In Cape May County, tourism revenues increased 8 percent from the previous year between January and July, but fell 5 percent between August and September alone, while inland counties reported much more positive year-to-date growth between those months, Tyrrell said.
"The timing of the hurricane, close to the end of the season, prematurely ended people's summer vacations, which explains why hotel revenue dropped in late August," Tyrrell said. "But the inland hotel properties did better in the month of August than in prior years, and a big part of that was people leaving the shore and needing another place to stay. Moving forward to this summer, shore communities should create relationships with hotels around the beaches and inland, to have them provide emergency shelter during a storm and then get people right back to the beach."

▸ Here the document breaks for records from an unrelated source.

First-principles data

| Crystal | Symmetry | Case | Theory | Remark | Result |
|---|---|---|---|---|---|
| V<sub>3</sub>S<sub>4</sub> | C2/m, No. 12 | (010)-oriented surface, 6.4 Å film | GGA-PBEsol | not the ground state | electron work function 5.04 eV |
| Pd2Ge | I4/mmm | (101) surface, 13.3 Å film | r²SCAN | - | DOS within ~0.2 eV of E<sub>F</sub> 0.282 states/eV per atom |
| MgHfO<sub>3</sub> | R-3, No. 148 | (10-11)-oriented surface, 8.7 Å film | HSE | - | calculated E<sub>g</sub> (direct) 5.346 eV |
| CaOBr | C2/m, No. 12 | neutral Ca vacancy, 24-atom cell | TM | - | total magnetic moment per cell 2 Bohr magnetons; largest local spin magnetic moment μ<sub>spin</sub> 0.303 Bohr magnetons |
| Mn<sub>2</sub>FeAl<sub>3</sub> | P4/mmm, No. 123 | - | PBEsol+SOC | - | calculated electronic band gap 0.00 eV |
| PtPdCu<sub>6</sub> | P4/mmm, No. 123 | neutral Cu vacancy (next to 8 Cu, 2 Pd and 2 Pt), 32-atom cell | HISS | - | DOS within ~0.4 eV of E<sub>F</sub> 0.220 states/eV per atom |
| CoNiCu2 | P3m1 | (11-20) surface, 7.4 Å film | N12 | - | DOS within ~0.2 eV of E<sub>F</sub> 0.979 states/eV per atom; spin polarization ratio near the Fermi energy -62.58 %; largest local spin magnetic moment μ<sub>spin</sub> 1.689 Bohr magnetons |
| Cd2HgTe3 | Pmn21 | - | sX-LDA | - | calculated E<sub>g</sub> (direct) 0.627 eV |
| Ni<sub>2</sub>SiO<sub>4</sub> spinel | - | substitutional Mn impurity at the Ni site, 1 in 8 | r²SCAN | - | total magnetic moment per cell 19 Bohr magnetons; largest local spin magnetic moment μ<sub>spin</sub> 4.326 Bohr magnetons |
| LaYAgAl | P4mm | Pb substituting for Al, 1 in 8 | TM | - | DOS within ~0.4 eV of E<sub>F</sub> 0.731 states/eV per atom |
| Sc4Zn3Al | R-3m | - | r2SCAN+D3(BJ) | - | DOS within ~0.4 eV of E<sub>F</sub> 0.647 states/eV per atom |
| Zr3TiRh4 | P4/mmm | - | PET-OMAD-S (machine-learned potential) | - | C<sub>44</sub> 42.12 GPa; Poisson's ratio (Voigt–Reuss–Hill average) 0.402; longitudinal wave speed c<sub>L</sub> in a polycrystal 4.843 km/s; polycrystalline transverse sound velocity 1.965 km/s; θ<sub>D</sub>^el 260.6 K |
| Ta3Bi2S6 | P63/mcm | neutral O interstitial, 44-atom cell, from the pure elements | MACE-MPA-0 (machine-learned potential) | - | ΔE<sub>f</sub> -1.12 eV |
| Hf<sub>4</sub>MoIr<sub>3</sub> | Fmmm, No. 69 | - | GGA-PBEsol | - | average volume per atom 17.0 A^3/atom |
| Pd<sub>8</sub>AuIn<sub>2</sub> | C2/m, No. 12 | (100)-oriented surface, 13.4 Å film | vdW-DF-cx | - | electron work function 4.39 eV |
| CrRu2 | C2/m | - | r2SCAN+rVV10 | - | calculated electronic band gap 0.00 eV |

amorphous Si3N4 with 4.3 F and 4.3 NH per nm², etch step (*N)3SiF + COF2(g) → (*N)2SiF2 + *N(COF) (COF2 breaking the Si-N back bond), at the Si that starts bonded to F at 1.58, N at 1.73, N at 1.77 and N at 1.80 Å, whose 1.77 Å bond breaks, 1.16 nm² cell
functional: r2SCAN+rVV10
remark: one patch of a glass that a learned potential made; one site of one small amorphous model; the surface is metastable, as it has a lower form
Hirshfeld (stockholder) charge of the reacting silicon atom in the activated complex: 0.52 e
Hirshfeld (stockholder) charge of the reacting carbon atom in the activated complex: 0.27 e
Hirshfeld (stockholder) charge of the reacting fluorine atom in the activated complex: -0.13 e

We ran DD-PBE0 on a V_O filled by two H in amorphous In-Ga-O, In:Ga = 1:2 (no. of sampled sites that can trap electrons: 8, Fermi level position: CBM) (remark: a learned potential made the glass; not checked against measurements) and found that its share of sites whose stable charge is 0 is 62 % and its share of sites whose stable charge is +2 is 38 %. When low-density amorphous InGaZnO₄ (4.75 g/cm³) with an O vacancy (no. of sampled sites that can trap electrons: 30, Fermi level position: CBM) is calculated with HISS (remark: a learned potential made the glass; not checked against measurements), the share of sites whose stable charge is 0 is 93 % and the share of sites whose stable charge is +2 is 7 %. We ran DFT (r2SCAN) on an O vacancy holding two H in amorphous Ga2O3 (8 sampled sites that can trap electrons, Fermi level at the conduction band minimum) (remark: a learned potential made the glass; not checked against measurements) and found that its share of sites whose stable charge is 0 is 50 % and its share of sites whose stable charge is +2 is 50 %. When an O vacancy in amorphous In-Ga-Zn oxide (In:Ga:Zn = 3:1:2) (25 sampled sites that can trap electrons, Fermi level at the conduction band minimum) is calculated with DD-PBE0 (remark: a learned potential made the glass; not checked against measurements), the share of sites whose stable charge is 0 is 64 % and the share of sites whose stable charge is +2 is 36 %. When O-site vacancy in 1:5 In:Ga amorphous oxide (cation atomic ratio) (no. of sampled sites that can trap electrons: 32, Fermi level position: CBM) is calculated with HISS (remark: a learned potential made the glass; not checked against measurements), the share of sites whose stable charge is 0 is 97 % and the share of sites whose stable charge is +2 is 3 %. We ran DFT (r2SCAN) on O-site vacancy in 1:1 Ga:Zn amorphous oxide (cation atomic ratio) (no. of sampled sites that can trap electrons: 32, Fermi level position: CBM) (remark: a learned potential made the glass; not checked against measurements) and found that its share of sites whose stable charge is 0 is 66 % and its share of sites whose stable charge is +2 is 34 %. We ran DD-PBE0 on oxygen vacancy in 2:1:3 amorphous In-Ga-Zn oxide (In:Ga:Zn cation ratio) (no. of sampled sites that can trap electrons: 27, Fermi level position: CBM) (remark: a learned potential made the glass; not checked against measurements) and found that its share of sites whose stable charge is 0 is 63 % and its share of sites whose stable charge is +2 is 37 %. When an O vacancy in amorphous In-Ga-Zn oxide (In:Ga:Zn = 1:2:1) (30 sampled sites that can trap electrons, Fermi level at the conduction band minimum) is calculated with HSE06 (relaxed in HSE06) (remark: a learned potential made the glass; not checked against measurements), the share of sites whose stable charge is 0 is 70 % and the share of sites whose stable charge is +2 is 30 %.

Calculated properties

formula & symmetry & case & experiment & method & remark & result \\
\hline
MoWV2O8 & P1 & - & - & r²SCAN & - & volume 10 Å³/atom \\
WMoS3Se & Cm & - & - & r2SCAN+D3(BJ) & - & volume 19 Å³/atom \\
W2MoSi6 (0 0 1) & C222 & 13.2 Å thick & - & GGA-PBEsol & - & mean distance to the nearest neighbour 2.502 Å; distance between the film's outermost nuclei 11.11 Å; shortest distance between two atoms 2.432 Å \\
Cs2AgBi & Cmcm & - & - & HSE06 & - & calculated band gap 1.2 eV \\
rock-salt hafnium monocarbide (0 0 1) & Fm-3m & 6.9 Å thick & - & GGA-PBEsol & - & density of states within about 0.2 eV of the Fermi level 0.169 states/eV per atom \\
beta-NaFeO2-type zinc germanium nitride & - & - & volume = 11.40 Å³/atom (diffraction) & GGA-PBE & - & volume 12 Å³/atom \\
R8 Si & R-3 & - & Si (Fd-3m): smallest direct gap = 3.4 eV (300 K) & HSEsol & doubtful: the gap is so narrow that the bands may be crossed or inverted & calculated smallest direct gap 1.478 eV \\
Mo2CoS4 & C2/m & (001) surface, 5.4 Å film & - & r²SCAN & - & work function 5.2 eV \\
WP & P-6m2 & - & WP (MnP-type, Pnma): density = 12.3 g/cm³ & GGA-PBEsol & - & lattice constant a 3.214 Å; lattice constant c 3.196 Å; density 12.48 g/cm³; mean distance to the nearest neighbour 2.449 Å; shortest distance between two atoms 2.449 Å \\
Li3Cd & Fm-3m & - & - & GGA-PBEsol & - & formation energy -0.2 eV/atom \\
HfSSe & P3m1 & two-dimensional structure, layer count 4 & - & PBE+rVV10L & - & calculated smallest direct gap 1.526 eV \\
Lu2AlGaB8 & Amm2 & neutral point defect V_Lu, 24-atom simulation cell, with respect to the elemental phases & - & r²SCAN & - & formation energy 4.0 eV \\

{"compound": "SmMgSi", "space_group": "I4/mmm", "system": "element: Mg, temperature: 1200, vacancies: 2", "method": "PET-OMat, by classical dynamics", "log₁₀ D_tr of Mg (or upper bound) at 1200 K for a vacancy fraction of 2% on its sublattice (universal-potential MD) [cm²/s]": -6.14, "activation energy for Mg diffusion with 2% Mg vacancies from MD with a universal potential [eV]": 0.41}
DFT results

Task: estimate the HISS result for an arsenic substitutional on sulfur (As_S) (site 2 of 2) in a sheet of ZrS₂I₂ (1-in-12 replacement).
Answer: calculated widest gap near the Fermi level 1.488 eV, calculated gap between filled and empty levels 1.488 eV, net spin moment of the cell 1 μB and largest spin moment on one atom 0.204 μB

Task: estimate the rev-vdW-DF2 result for the (100) surface plane of orthorhombic AgAlO₂ (t_film = 13.4 Å).
Answer: ionization energy 5.54 eV

Q: What does DFT (r2SCAN) give for the (001) surface plane of IrNi in I4₁/amd (t_film = 7.5 Å)?
A: The density of states within about 0.2 eV of the Fermi level is 1.606 states/eV per atom.

Q: What does OFR2 give for the (10-10) surface plane of ScNiAl in P-62m (t_film = 17.7 Å)?
A: The work function is 3.54 eV.

Task: estimate the PBEsol+SOC result for the (10-10) surface plane of La₃FeAl₃Si₂ in P-62m (t_film = 6.1 Å).
Answer: magnetic moment 0.21 μB per atom

Q: What does DFT (r2SCAN) give for Pb₄CdS₃Se₂ in R3m?
A: The hole mass (harmonic mean over directions) is 0.246 m_e.

Q: What does LAK give for a magnesium substitutional on cobalt (Mg_Co) in Heusler NbCo₂Al in Fm-3m (25% Mg substitution)?
A: The density of states within about 0.4 eV of the Fermi level is 0.311 states/eV per atom, the spin polarisation near the Fermi level is 42.04 %, the net spin moment of the cell is 3.029 μB and the largest spin moment on one atom is 1.604 μB.

Task: estimate the r²SCAN+SOC result for the (100) surface plane of ScPtIn₂ in I4/mmm (t_film = 11.2 Å).
Answer: work function 4.05 eV

Task: estimate the DFT (LDA) result for the (11-20) surface plane of SrMg₂As₂ in P-3m1 (t_film = 17.6 Å).
Answer: ionization energy 4.45 eV

Task: estimate the HSEsol result for YNi₁₁Si in C2/m.
Answer: density of states within about 0.4 eV of the Fermi level 0.285 states/eV per atom, spin polarisation near the Fermi level -5.57 % and largest spin moment on one atom 1.005 μB

Task: estimate the DFT-PBEsol result for a neutral Ni vacancy (next to 4 Fe, 2 Ni, 2 Pd and 4 Pt) in Fe3Pt4PdNi4 in Pm (24-atom cell).
Answer: density of states within about 0.4 eV of the Fermi level 0.934 states/eV per atom, spin polarisation near the Fermi level -48.14 %, net spin moment of the cell 27.03 μB and largest spin moment on one atom 3.163 μB

Task: estimate the hybrid DFT (HSE06) result for a neutral platinum-on-nickel antisite (Pt_Ni) (site 3 of 3) in MoPt₆Ni₅ in Cmmm (36 atoms per supercell, pure elements as reference) (remark: doubtful: it includes the strain energy of another functional's geometry).
Answer: formation energy 0.19 eV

Simulation summary

compound	space group	case	functional	remark	result	experiment
BaSr4O5	C2/m	-	r²SCAN+U	-	net spin moment 0.00 μ_B/atom	-
Ni5Fe4 (001)	No. 139	-	r2SCAN	-	work function φ 4.44 eV	-
MoHfO4	No. 13	-	r²SCAN0	-	net spin moment 0.00 μ_B/atom	-
Cu3SiO4	No. 5	-	HSE06	-	calculated band gap 1.36 eV	-
Mn2GeS4	Pnma	-	r2SCAN	-	net spin moment 0.00 μ_B/atom	-
GaZnMn2	No. 123	-	r2SCAN	-	shear modulus 57 GPa; E 142 GPa	-
VNdO3	No. 11	-	r²SCAN+U	4f moments left out	largest site-resolved magnetic moment 1.49 μB; μ0M 0.00 T; min(E_non-FM) − EFM -17 meV per magnetic atom	-
RbMgBO3	P213	-	diffusion Monte Carlo on cohesion (with LDA's fixed nodes)	-	diffusion Monte Carlo cohesive energy 5.45 eV atom⁻¹	-
Ba2(NO3)(OH)3	P-62m	-	rev-vdW-DF2	-	cell volume per atom 13.2 Å³/atom	volume = 13.09 Å³/atom (150 K, diffraction)
Al2GeS	No. 122	-	AFQMC on cohesion (with the RPA's size correction)	-	auxiliary-field QMC cohesive energy E_coh 4.08 eV atom⁻¹; fraction of the cohesive energy due to electron correlation 38 %	-
Al3FeY2	No. 166	-	r2SCAN	-	cell volume per atom 19.4 Å³/atom	-
Rb2SrBe2H8	R-3m	-	r2SCAN	the crystal is unstable	reaction energy for H2 evolution 0.70 eV per molecule	-
B2 ZnTi	No. 221	double counting: fixed, bands: r2scan, kelvin: 600	r²SCAN+DMFT at 600 K with a fixed double counting	-	DMFT magnetic-ion character of the band-edge states (lesser of the two edge values, 0 if there is no gap or a broad band defines it) 0.00 %	-
Mn2SiB2	Cmmm	-	r2SCAN	-	bulk modulus 176 GPa	-
RuMn4Ta5	No. 123	-	r²SCAN+DMFT at 600 K with a fixed double counting	-	DMFT magnetic-ion character of the band-edge states (lesser of the two edge values, 0 if there is no gap or a broad band defines it) 0.00 %; DMFT average long-lived local moment per Mn atom 0.06 μB	-
Ca5V3O12	Pnma	(110) surface	r2SCAN	perhaps lowered by a distortion	surface energy σ 0.76 J m⁻²	-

We ran PBEsol+U on Lu<sub>3</sub>O (lutetium oxide) (space group P6<sub>3</sub>22, hexagonal) and found that its DOS within ~0.2 eV of E<sub>F</sub> is 1.052 states/eV per atom.
We ran TPSS on Cr<sub>4</sub>AgHgSe<sub>8</sub> (chromium silver mercury selenide) (space group F-43m, cubic) and found that its theoretical bandgap energy is 0.0 eV.
When CuPdSn2S6 (space group Cm) is calculated with BEEF-vdW, the DOS within ~0.2 eV of E<sub>F</sub> is 0.228 states/eV per atom, the spin polarization ratio near the Fermi energy is -42.77 % and the maximum local spin moment is 0.247 μ_B.
We ran DFT (PBEsol) on intermetallic FeNi<sub>6</sub> (space group R-3m, rhombohedral) and found that its E<sub>f</sub> is 0.0 eV per atom.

Computed values

| Compound | Space group | Functional | Result |
|---|---|---|---|
| Al4Te2SeS | P31m | PET-MAD-S 1.6+D3(BJ) (machine-learned potential) | shear modulus (Hill average) 15.29 GPa; Young's modulus (Hill average) 37.74 GPa; highest zone-centre vibration of the computed cell 452.7 cm⁻¹; energy relative to the P3m1 order -4.018 meV/atom; Poisson's ratio (Hill average) 0.234 |
| KCuCl2 | P4/mmm | SevenNet-l3i5 (machine-learned potential) | shear modulus (Hill average) 12.17 GPa; Young's modulus (Hill average) 31.76 GPa; elastic constant C11 43.18 GPa; elastic constant C12 27.03 GPa; elastic constant C13 12.25 GPa; elastic constant C33 55.35 GPa |
| B2NP | Cm | SevenNet-0+D3(BJ) (machine-learned potential) | shear modulus (Hill average) 79.17 GPa; Young's modulus (Hill average) 202.5 GPa; Poisson's ratio (Hill average) 0.279; longitudinal speed of sound in a polycrystal 9.260 km/s; transverse speed of sound in a polycrystal 5.126 km/s; elastic Debye temperature 812.1 K |
| calcite-type AlBO3 | - | PET-OMat-S (machine-learned potential) | shear modulus (Hill average) 125.7 GPa; Young's modulus (Hill average) 311.6 GPa; elastic constant C11 471.4 GPa; elastic constant C12 139.3 GPa; elastic constant C13 85.98 GPa; elastic constant C33 294.1 GPa |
Simulation summary

At the PET-OMat-S (machine-learned potential) level, Ti3IrSi4 in Pm, No. 6 shows a min. optical phonon freq. at Γ (imag. as negative) of 105.0 cm^-1.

Simulation summary

* hexagonal PtTe (P6₃/mmc), compare: structure: PBEsol against the same structure relaxed again PBEsol energy relative to the lower-energy structure in its trial report 131 meV per atom
* tetragonal SrO₂ (strontium peroxide) (I4/mmm), compare: structure: PBEsol against the same structure relaxed again PBEsol energy relative to the lower-energy structure in its trial report 25 meV per atom
* trigonal MgTa₂O₆ (magnesium tantalate) (P321), compare: structure: PBEsol against the same structure relaxed again PBEsol energy relative to the lower-energy structure in its trial report 29 meV per atom
* NiAs-type barium oxide, compare: structure: PBEsol against the same structure relaxed again PBEsol energy relative to the lower-energy structure in its trial report 3 meV per atom
* Nb2O5 (C2/m), compare: structure: PBEsol against the same structure relaxed again PBEsol energy relative to the lower-energy structure in its trial report 26 meV per atom
* AgVF6 (C2/m), compare: structure: PBEsol against the same structure relaxed again PBEsol energy relative to the lower-energy structure in its trial report 4 meV per atom
* orthorhombic TiRhAs (Pnma), compare: structure: PBEsol against the same structure relaxed again PBEsol energy relative to the lower-energy structure in its trial report -35 meV per atom
* LiGdSiO4 (Pnma), compare: structure: PBEsol against the same structure relaxed again PBEsol energy relative to the lower-energy structure in its trial report 26 meV per atom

While Tyrrell said there's "not much you can do for the beach" when a storm hits, he said the more localized efforts of the state's destination marketing organizations to increase tourism have started to pay off in the aftermath of disasters.
"I liked what Governor (Chris) Christie did last year, in terms of making it clear the beaches weren't safe before the hurricane hit, but I was more impressed with what he did on the back end of it, saying, 'We're back open for business, so come on back,' with the same amount of effort," Tyrrell said. "It's the type of public relations you need to mitigate the negative effects the weather would have on tourism."
But Tyrrell noted the destination marketing organizations still need a stable source of state funding to grow publicity efforts in the wake of storms.
"The current proposed budget will dedicate funding to the marketing organizations, but they have to wait every year to see if they receive that funding," Tyrrell said. "For the tourism industry, the budget cycle begins after the height of the season is already under way. It's tough to make marketing decisions preparing for it when you don't know what you have to spend."